→ WHAT IS NEEDED
Answer these questions about the flight delay prediction text.
1. Which language was used for the application, and which for initial data exploration and plotting?
2. What is the Spark master set to, and for what purpose?
3. How many rows did the first reduced dataset contain?

Flight Delay Prediction



Introduction
For this Project I used the data published by the US Department of Transportation related to the year 2007. This dataset is composed of 7.453.215 observations and 29 different variables. The objective of this assignment is to develop a Spark application in order to predict the delay of commercial flights. To achieve this, I followed these steps:
  • Load the input data, previously stored at a known location.
  • Select, process and transform the input variables, to prepare them for training the model.
  • Perform some basic analysis of each input variable.
  • Validate the created a Machine Learning model and provide some measures of its accuracy.
The language chosen for the application is Scala, and R for initial data exploration and plotting. The App was developed using IntelliJ as IDE and SBT as build manager.
import org.apache.log4j.{Level, Logger}
import org.apache.spark.ml.Pipeline
import org.apache.spark.ml.evaluation.RegressionEvaluator
import org.apache.spark.ml.feature.{StringIndexer, VectorAssembler, VectorIndexer}
import org.apache.spark.sql.SparkSession
import org.apache.spark.sql.functions._
import org.apache.spark.sql.types._
import org.apache.spark.ml.regression.{DecisionTreeRegressionModel, DecisionTreeRegressor, RandomForestRegressor, RandomForestRegressionModel}
First of all, I created the Spark Session. The master is set on local[*] in order to work on all the available cores. This value can be modified in order to reduce computational power needed, to the detriment of speed.
  //Create Spark session
  val spark = SparkSession
    .builder()
    .master("local[*]")
    .appName("Big Data Project")
    .getOrCreate()
I created the function createPartialdata(int) in order to create a reduced dataset with a customized number of lines. All the variables are casted with their correct Data Type, the null values are eliminated and the dataset is saved as a .csv file. This file will be used for initial data exploration, in order to reduce running time. Initially I generated a dataset containing 700 thousand rows (10% of the original dataset).
def createpartialData(limitation: Int) = {
      var path2 = "src/main/scala/2007.csv.bz2"
      var inputDF = spark.read.format("csv").option("delimiter", ",")
        .option("header", "true")
        .load(path2)

→ DATA SHOWN
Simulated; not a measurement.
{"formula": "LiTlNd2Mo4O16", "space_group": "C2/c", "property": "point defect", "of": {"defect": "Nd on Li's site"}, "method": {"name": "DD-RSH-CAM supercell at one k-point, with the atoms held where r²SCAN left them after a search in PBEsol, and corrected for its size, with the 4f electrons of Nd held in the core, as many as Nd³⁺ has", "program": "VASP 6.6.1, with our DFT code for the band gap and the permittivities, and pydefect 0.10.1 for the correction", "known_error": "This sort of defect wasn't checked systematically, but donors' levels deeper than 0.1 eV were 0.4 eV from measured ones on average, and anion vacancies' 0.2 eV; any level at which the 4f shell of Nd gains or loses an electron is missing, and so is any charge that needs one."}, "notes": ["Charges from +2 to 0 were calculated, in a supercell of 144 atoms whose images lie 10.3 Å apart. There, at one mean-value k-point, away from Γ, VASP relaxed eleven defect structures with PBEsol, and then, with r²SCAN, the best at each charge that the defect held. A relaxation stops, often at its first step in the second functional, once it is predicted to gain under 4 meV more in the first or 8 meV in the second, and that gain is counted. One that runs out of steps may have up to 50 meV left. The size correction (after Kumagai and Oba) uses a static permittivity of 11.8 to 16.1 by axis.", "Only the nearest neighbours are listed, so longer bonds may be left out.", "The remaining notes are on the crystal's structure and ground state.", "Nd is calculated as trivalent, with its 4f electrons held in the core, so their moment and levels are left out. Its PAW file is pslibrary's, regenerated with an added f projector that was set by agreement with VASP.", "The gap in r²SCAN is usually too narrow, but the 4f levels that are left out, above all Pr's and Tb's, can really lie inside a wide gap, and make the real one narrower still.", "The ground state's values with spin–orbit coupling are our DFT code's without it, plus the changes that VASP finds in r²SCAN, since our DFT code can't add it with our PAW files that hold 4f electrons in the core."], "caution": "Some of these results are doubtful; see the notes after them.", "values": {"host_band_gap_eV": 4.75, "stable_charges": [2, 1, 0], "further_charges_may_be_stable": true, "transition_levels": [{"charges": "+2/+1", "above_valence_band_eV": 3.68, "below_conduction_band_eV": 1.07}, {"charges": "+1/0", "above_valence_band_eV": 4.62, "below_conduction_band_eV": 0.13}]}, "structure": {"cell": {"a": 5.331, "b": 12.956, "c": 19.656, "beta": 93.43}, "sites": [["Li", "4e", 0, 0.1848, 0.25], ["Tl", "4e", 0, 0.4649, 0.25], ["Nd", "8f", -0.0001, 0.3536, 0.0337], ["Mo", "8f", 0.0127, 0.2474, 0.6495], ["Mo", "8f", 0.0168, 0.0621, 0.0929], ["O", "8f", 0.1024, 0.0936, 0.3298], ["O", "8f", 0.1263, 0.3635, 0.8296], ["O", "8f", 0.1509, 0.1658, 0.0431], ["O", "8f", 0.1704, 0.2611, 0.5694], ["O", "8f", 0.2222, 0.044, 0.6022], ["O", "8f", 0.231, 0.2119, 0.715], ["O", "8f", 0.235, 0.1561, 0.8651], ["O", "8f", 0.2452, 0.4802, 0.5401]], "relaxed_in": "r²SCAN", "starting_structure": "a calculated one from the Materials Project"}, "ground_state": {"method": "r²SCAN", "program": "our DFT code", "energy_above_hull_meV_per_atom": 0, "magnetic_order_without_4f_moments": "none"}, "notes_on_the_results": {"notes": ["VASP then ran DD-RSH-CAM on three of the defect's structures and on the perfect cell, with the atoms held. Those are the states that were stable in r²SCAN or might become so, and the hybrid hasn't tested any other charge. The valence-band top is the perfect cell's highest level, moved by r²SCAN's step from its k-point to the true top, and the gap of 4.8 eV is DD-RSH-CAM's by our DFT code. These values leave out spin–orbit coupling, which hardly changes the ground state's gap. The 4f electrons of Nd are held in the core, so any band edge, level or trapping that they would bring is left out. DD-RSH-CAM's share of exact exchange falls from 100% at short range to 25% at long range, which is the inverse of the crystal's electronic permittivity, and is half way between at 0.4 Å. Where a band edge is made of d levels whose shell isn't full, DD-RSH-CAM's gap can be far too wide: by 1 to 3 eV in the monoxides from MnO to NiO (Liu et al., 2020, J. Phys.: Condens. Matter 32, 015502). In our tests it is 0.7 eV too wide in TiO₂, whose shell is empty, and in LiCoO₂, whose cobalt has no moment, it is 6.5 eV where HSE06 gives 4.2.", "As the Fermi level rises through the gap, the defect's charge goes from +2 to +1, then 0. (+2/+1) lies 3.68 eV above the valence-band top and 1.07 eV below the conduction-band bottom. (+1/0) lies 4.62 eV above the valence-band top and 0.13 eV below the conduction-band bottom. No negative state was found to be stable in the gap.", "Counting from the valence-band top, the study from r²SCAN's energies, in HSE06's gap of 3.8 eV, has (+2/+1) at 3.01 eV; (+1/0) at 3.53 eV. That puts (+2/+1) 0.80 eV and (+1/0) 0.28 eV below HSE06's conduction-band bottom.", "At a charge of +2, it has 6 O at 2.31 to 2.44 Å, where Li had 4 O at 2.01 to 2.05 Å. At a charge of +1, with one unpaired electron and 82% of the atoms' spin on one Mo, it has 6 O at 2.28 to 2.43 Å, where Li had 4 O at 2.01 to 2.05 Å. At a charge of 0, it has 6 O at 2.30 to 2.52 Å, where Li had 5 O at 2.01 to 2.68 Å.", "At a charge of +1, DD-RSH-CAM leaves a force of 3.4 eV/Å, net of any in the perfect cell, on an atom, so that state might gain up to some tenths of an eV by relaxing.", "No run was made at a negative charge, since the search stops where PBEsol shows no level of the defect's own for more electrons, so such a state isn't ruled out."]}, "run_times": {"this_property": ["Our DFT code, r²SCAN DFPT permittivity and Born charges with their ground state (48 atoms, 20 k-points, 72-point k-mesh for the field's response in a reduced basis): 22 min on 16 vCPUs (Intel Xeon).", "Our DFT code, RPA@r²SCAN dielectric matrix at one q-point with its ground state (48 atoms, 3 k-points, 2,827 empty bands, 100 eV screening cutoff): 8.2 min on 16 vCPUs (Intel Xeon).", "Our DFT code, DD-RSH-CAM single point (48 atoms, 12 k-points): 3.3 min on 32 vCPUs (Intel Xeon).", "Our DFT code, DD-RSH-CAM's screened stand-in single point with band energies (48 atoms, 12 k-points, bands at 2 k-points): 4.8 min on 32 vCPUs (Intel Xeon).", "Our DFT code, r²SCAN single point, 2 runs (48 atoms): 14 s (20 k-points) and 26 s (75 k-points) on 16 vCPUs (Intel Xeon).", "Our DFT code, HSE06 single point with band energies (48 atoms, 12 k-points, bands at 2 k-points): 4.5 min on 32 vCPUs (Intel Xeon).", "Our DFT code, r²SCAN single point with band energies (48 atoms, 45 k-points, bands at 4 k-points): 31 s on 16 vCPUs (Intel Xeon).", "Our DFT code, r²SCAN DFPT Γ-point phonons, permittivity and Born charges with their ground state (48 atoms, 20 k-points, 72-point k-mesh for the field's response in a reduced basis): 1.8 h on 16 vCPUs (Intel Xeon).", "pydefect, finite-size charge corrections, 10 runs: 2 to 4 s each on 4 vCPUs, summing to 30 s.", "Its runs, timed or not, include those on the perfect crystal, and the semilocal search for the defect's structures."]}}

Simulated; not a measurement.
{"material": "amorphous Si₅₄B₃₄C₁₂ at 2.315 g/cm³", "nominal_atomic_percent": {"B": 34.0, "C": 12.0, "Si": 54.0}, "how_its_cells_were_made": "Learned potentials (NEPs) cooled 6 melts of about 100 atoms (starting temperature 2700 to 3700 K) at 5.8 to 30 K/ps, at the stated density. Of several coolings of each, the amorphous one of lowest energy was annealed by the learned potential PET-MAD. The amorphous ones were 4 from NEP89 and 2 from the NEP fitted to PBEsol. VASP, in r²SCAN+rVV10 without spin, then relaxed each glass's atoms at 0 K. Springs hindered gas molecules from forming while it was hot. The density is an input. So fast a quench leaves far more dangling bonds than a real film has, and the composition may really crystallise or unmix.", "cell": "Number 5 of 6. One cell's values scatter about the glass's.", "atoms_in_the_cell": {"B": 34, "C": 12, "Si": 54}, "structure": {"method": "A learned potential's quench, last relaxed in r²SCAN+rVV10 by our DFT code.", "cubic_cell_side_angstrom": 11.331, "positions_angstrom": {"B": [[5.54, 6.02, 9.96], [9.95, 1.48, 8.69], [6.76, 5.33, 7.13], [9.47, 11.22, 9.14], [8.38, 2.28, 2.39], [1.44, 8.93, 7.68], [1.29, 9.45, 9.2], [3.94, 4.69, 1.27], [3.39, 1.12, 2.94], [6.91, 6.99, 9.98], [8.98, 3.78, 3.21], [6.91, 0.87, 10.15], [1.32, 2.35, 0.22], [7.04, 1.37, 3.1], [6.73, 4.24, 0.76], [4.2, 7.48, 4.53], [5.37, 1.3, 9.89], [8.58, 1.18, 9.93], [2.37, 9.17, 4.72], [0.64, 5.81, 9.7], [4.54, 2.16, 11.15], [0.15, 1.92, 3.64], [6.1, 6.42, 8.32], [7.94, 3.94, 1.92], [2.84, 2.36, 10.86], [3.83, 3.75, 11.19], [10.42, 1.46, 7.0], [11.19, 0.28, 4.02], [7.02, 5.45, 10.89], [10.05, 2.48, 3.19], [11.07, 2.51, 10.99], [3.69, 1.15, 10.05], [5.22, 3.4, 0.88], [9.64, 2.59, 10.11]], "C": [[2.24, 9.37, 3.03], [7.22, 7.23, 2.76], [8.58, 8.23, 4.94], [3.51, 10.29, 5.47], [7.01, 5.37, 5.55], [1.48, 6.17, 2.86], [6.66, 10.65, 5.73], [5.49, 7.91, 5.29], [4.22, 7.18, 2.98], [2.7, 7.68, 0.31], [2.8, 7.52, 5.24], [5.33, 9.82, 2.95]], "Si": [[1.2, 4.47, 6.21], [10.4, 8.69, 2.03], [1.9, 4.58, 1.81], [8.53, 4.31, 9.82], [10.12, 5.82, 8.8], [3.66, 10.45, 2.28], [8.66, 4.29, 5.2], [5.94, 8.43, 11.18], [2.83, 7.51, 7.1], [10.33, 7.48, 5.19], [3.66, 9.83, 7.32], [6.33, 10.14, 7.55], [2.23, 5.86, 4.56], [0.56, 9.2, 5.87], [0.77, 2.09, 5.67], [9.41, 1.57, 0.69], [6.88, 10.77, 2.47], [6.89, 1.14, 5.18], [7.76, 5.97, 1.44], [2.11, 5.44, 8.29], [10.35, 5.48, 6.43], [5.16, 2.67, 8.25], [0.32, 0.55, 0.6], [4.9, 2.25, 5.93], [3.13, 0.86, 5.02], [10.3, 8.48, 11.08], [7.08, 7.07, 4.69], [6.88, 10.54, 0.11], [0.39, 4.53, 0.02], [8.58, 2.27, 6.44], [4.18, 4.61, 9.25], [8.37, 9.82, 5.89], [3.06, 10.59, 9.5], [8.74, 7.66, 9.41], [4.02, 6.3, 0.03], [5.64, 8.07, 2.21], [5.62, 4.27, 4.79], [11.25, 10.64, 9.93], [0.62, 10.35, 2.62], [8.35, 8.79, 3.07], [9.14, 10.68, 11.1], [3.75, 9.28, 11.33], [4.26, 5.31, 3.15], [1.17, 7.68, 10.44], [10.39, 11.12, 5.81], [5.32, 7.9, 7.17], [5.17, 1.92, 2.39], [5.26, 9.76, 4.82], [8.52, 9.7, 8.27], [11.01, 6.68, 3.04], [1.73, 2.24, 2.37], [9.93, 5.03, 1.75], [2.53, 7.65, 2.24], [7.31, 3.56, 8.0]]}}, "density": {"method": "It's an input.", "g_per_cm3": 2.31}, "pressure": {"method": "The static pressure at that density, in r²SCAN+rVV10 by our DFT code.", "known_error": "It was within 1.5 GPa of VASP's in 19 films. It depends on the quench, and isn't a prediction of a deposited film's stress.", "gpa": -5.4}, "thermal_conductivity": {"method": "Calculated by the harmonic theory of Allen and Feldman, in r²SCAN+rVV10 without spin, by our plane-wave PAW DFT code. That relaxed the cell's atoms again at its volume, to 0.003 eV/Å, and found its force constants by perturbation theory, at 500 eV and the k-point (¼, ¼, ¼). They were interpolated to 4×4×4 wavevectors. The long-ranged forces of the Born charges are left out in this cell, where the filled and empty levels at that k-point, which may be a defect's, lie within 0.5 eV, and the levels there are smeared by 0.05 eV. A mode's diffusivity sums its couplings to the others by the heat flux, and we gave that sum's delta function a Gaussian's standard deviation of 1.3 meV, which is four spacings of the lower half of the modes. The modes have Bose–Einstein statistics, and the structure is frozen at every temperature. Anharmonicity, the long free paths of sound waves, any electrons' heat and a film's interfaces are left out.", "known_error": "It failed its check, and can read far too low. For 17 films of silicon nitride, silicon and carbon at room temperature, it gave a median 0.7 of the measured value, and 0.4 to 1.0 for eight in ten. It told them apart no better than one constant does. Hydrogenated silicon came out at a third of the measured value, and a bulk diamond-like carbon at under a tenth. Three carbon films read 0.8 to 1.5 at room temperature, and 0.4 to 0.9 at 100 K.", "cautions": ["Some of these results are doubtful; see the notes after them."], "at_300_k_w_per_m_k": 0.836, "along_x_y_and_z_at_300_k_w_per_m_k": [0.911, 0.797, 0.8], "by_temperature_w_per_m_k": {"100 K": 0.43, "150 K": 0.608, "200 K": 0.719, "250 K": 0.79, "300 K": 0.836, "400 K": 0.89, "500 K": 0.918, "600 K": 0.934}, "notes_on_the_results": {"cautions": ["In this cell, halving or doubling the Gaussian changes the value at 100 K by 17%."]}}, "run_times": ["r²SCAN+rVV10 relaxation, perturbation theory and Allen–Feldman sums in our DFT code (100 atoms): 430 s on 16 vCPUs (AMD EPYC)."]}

→ ANSWER TO THIS EXERCISE
1. Scala for the application; R for initial data exploration and plotting.
2. It is set to local[*], in order to work on all the available cores.
3. 700 thousand rows (10% of the original dataset).